====== Provided passage

Backend Verification
print(f"Current Backend: {hls_model.config.backend}")
Prints the active backend to confirm the Vivado backend is set. Note: there is
a syntax error in the original notebook cell — the closing parenthesis of
print( is missing. This would cause a SyntaxError at runtime but does not
affect the project write step which precedes it.
Compile (Did Not Complete)
hls_model.compile()
hls_model.compile() invokes Vivado HLS synthesis, followed optionally by
Vivado implementation (place and route), entirely from Python. Internally it
calls the build_prj.tcl script, which runs open_project, set_top,
add_files, csynth_design, and export_design in sequence.
This step ran for an excessive amount of time and was abandoned.
The likely causes are:
- The xc7z010 is a small device with limited routing resources. Vivado implementation on a congested design takes significantly longer than synthesis alone.
- CIFAR-10 with 32×32 inputs is large for an FPGA this size. Even with ReuseFactor = 32 and Resource strategy, the total operation count is high.
- The host machine may not have had sufficient RAM. Vivado implementation routinely requires 8–16 GB for medium-sized designs.
- hls4ml’s
compile()by default runs the full flow including cosimulation, which adds considerable time on top of synthesis.
hls_model.write() is the practical endpoint for this flow. The generated
project can be synthesised independently on a machine with adequate resources,
or the TCL script can be run with cosimulation disabled.
Report Reading
hls4ml.report.read_vivado_report(
'/home/robotics/Documents/bharat-ai-soc-student-challenge/New_Train/hls4ml_prj/'
)
read_vivado_report parses the Vivado HLS synthesis report from the project
directory and prints a summary of resource utilization (LUT, FF, BRAM, DSP)
and timing (Fmax, latency in clock cycles). This can be called after a
successful synthesis run to inspect results without opening the Vivado GUI.
Since compile() did not complete, no report was available to read in this
run.
Full Working Flow (Summary)
# 1. Environment
import os
os.environ['PATH'] = '/opt/Xilinx/Vivado/2018.2/bin:' + os.environ['PATH']
# 2. Imports
import hls4ml
from tensorflow.keras.models import load_model
# 3. Load model
model = load_model('model_2_15.keras')
# 4. Configure
config = hls4ml.utils.config_from_keras_model(model, granularity='name')
for layer in config['LayerName'].keys():
config['LayerName'][layer]['Precision'] = {
'weight': 'ap_fixed<16,6>',
'bias': 'ap_fixed<16,6>',
'result': 'ap_fixed<16,6>'
}
config['Model']['ReuseFactor'] = 32
config['Model']['Strategy'] = 'Resource'
# 5. Convert
hls_model = hls4ml.converters.convert_from_keras_model(
model,
hls_config=config,
output_dir='hls4ml_prj',
part='xc7z010clg400-1',
backend='Vivado'
)

============

■ Exercise set:
a. According to the hls4ml text above, which script does hls_model.compile() call internally?
b. Using the hls4ml text, explain in one or two sentences why read_vivado_report had no report to parse in this run.

====== Provided material

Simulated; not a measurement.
{"fragment": "CH3NCH", "formula": "C2H4N", "face": "Co(0001)", "about": "Part of a network of reactions for the thermal atomic layer deposition of Co on itself. The slab was cut from the crystal at rev-vdW-DF2's lattice (a = 2.478, c = 4.003 Å), and is 6.0 Å thick, with its lowest 50% of atoms held. It's a magnet in rev-vdW-DF2, with up to 1.7 μB on an atom, and the learned potentials that proposed its structures take no spin. In rev-vdW-DF2's tests of this slab with Cl, CO and an adatom, a finer k-mesh than the energies' moved an energy of adsorption by up to 0.02 eV (1.2%), a wider cell (where the site was the same) by 0.01 eV (0.7%), and more held layers by 0.02 eV (0.9%), where the percentages are of those energies' mean size. r²SCAN+rVV10 makes the clean slab a stronger magnet than rev-vdW-DF2 does (1.80 μB an atom against 1.67), and can stand apart on it: counted from CH₄ and H₂, it puts a C atom 0.67 eV higher, against at most 0.13 on the pure metals without spin.", "method": "Plane-wave PAW DFT. rev-vdW-DF2 made the structures and vibrations, from starts that learned potentials proposed, and r²SCAN+rVV10, optB88-vdW and RPBE are single points on those structures. optB88-vdW is close kin to rev-vdW-DF2, so their agreement shows little, and RPBE has no dispersion, so it binds large fragments too weakly. A star marks what is adsorbed. Each fragment is alone in its cell on a clean face, where a film that grows is crowded and rough. Energies are electronic, with no zero-point energy unless they say so. The slab is Co64, with its lowest 32 atoms held, in a cell of 0.85 nm² by 22.5 Å, with a dipole correction. Its k-mesh is 2×2 shifted for structures and 3×3 shifted for energies, which are extrapolated from a Gaussian smearing of 0.2 eV. Each energy had a search for lower electronic states. rev-vdW-DF2's also tested for a magnet, and the other methods have spin only where it found one. Free molecules and solids were relaxed in rev-vdW-DF2 too, in cells and meshes of their own, and each method has one cutoff for them and the slab. Atoms count as bonded within 1.22 times the sum of their covalent radii plus 0.1 Å, and hollows of different stacking aren't told apart.", "search": "The learned potential PET-MAD relaxed 112 starts, which were made by docking it at random sites. It then tried 64 changes to the lowest. Another learned potential relaxed 144 more starts. DFT relaxed 3 of the proposed structures.", "known_errors": ["Against 9 binding energies of H, O and small molecules on Ru, Rh and Ir, derived from measurements, the mean absolute error was 0.33 eV (29% of the mean size) in rev-vdW-DF2, 0.49 (43%) in r²SCAN+rVV10, 0.33 (29%) in optB88-vdW and 0.29 (25%) in RPBE. In rev-vdW-DF2, all of them were too strong. RPBE's error is mostly that of NH₃ and two alkanes, which it binds too weakly or not at all. In rev-vdW-DF2, 7 differences between them of over 0.2 eV (0.61 on average) were 25% off, and 100% had the right sign. So rev-vdW-DF2 missed our pass mark (0.2 eV and 25%, with differences under 50% off and 85% right in sign). Trends between faces are barely tested. No measured case had a halogen, a precursor or a large ligand, or was on Mo or a compound.", "A random 75 early fragments were searched again, about three times as hard and from another seed. In rev-vdW-DF2 that found a state over 0.1 eV lower (3% of a mean formation energy) in 6 of them, by at most 0.8 eV. The larger ones among them had had about 50 to 65 starts on PET-MAD, where later ones have 112."], "first_starts_that_became_something_else_on_PET-MAD": {"CH3NC* + H*": 2}, "formation_energy_eV": {"reaction": "2 CH4(g) + NH3(g) → CH3NCH* + 3.5 H2(g)", "rev-vdW-DF2": 1.77, "r²SCAN+rVV10": 2.16, "optB88-vdW": 1.77, "RPBE": 3.02, "range": "1.25 eV, 57% of their mean size (0.39 eV without RPBE)", "signs": "agree"}, "in_rev-vdW-DF2": {"bonded": "C to 2 Co; N to 2 Co", "bonds_to_the_slab_Å": {"C1–Co(s)": [1.88, 2.06], "N3–Co(s)": [1.95, 2.02]}, "own_bonds_Å": {"C1–H2": 1.1, "C1–N3": 1.35, "N3–C4": 1.47, "C4–H5": 1.1, "C4–H6": 1.1, "C4–H7": 1.1}, "bader_charge_e": -0.53, "bader_charges_e": {"C1": 0.14, "H2": 0.05, "N3": -1.11, "C4": 0.32, "H5": 0.02, "H6": 0.03, "H7": 0.03}, "work_function_eV": {"clean": 5.21, "with_it": 4.35}, "d_band_centre_of_the_bonded_atoms_when_clean_eV": -1.39, "moment_of_the_cell_μB": {"clean": 106.89, "with_it": 105.39}, "largest_move_of_a_slab_atom_Å": 0.11, "wavenumbers_cm-1": "111 126 146 208 268 332 390 610 750 924 1074 1078 1192 1267 1391 1418 1431 2923 2942 2995 3010", "poses_and_their_eV_above_it_on_the_structures_mesh": [["C to 2 Co; N to 2 Co", 0.0], ["C to 3 Co; N to 3 Co", 0.03]], "structure_Å": "C1 0.00 0.00 1.54; H2 -0.06 -0.63 2.45; N3 0.72 1.15 1.63; C4 1.37 1.55 2.88; H5 1.75 0.66 3.41; H6 2.20 2.24 2.67; H7 0.63 2.07 3.51; Co(s) -1.11 0.02 0.02; Co(s) 1.47 0.06 0.10; Co(s) 0.20 2.24 0.09"}, "run_times": ["a search for a fragment's poses with the learned potential PET-MAD (71 atoms): 456 s on 16 vCPUs (AMD EPYC).", "relaxations with a learned potential, and not DFT (71 atoms): 28 s on one shared H100.", "rev-vdW-DF2 relaxation of a slab, 4 runs (64 to 71 atoms): 82 to 313 s each on 16 vCPUs (AMD EPYC, Intel Xeon).", "rev-vdW-DF2 single point on a slab, with a search for lower electronic states, 4 runs (64 to 71 atoms): 138 to 486 s each on 16 vCPUs (AMD EPYC, Intel Xeon).", "r²SCAN+rVV10 single point on a slab, with a search for lower electronic states, 2 runs (64 to 71 atoms): 241 to 429 s each on 16 vCPUs (AMD EPYC).", "optB88-vdW single point on a slab, with a search for lower electronic states, 2 runs (64 to 71 atoms): 217 to 277 s each on 16 vCPUs (Intel Xeon).", "RPBE single point on a slab, with a search for lower electronic states, 2 runs (64 to 71 atoms): 111 to 124 s each on 16 vCPUs (AMD EPYC).", "rev-vdW-DF2 force constants of an adsorbate by finite differences in the DFT code, 2 runs (71 atoms): 500 to 1,096 s each on 16 vCPUs (AMD EPYC, Intel Xeon)."]}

============

■ Written answers:
a. The build_prj.tcl script.

b. No report was available because hls_model.compile(), which invokes Vivado HLS synthesis, did not complete. That step ran for an excessive amount of time and was abandoned.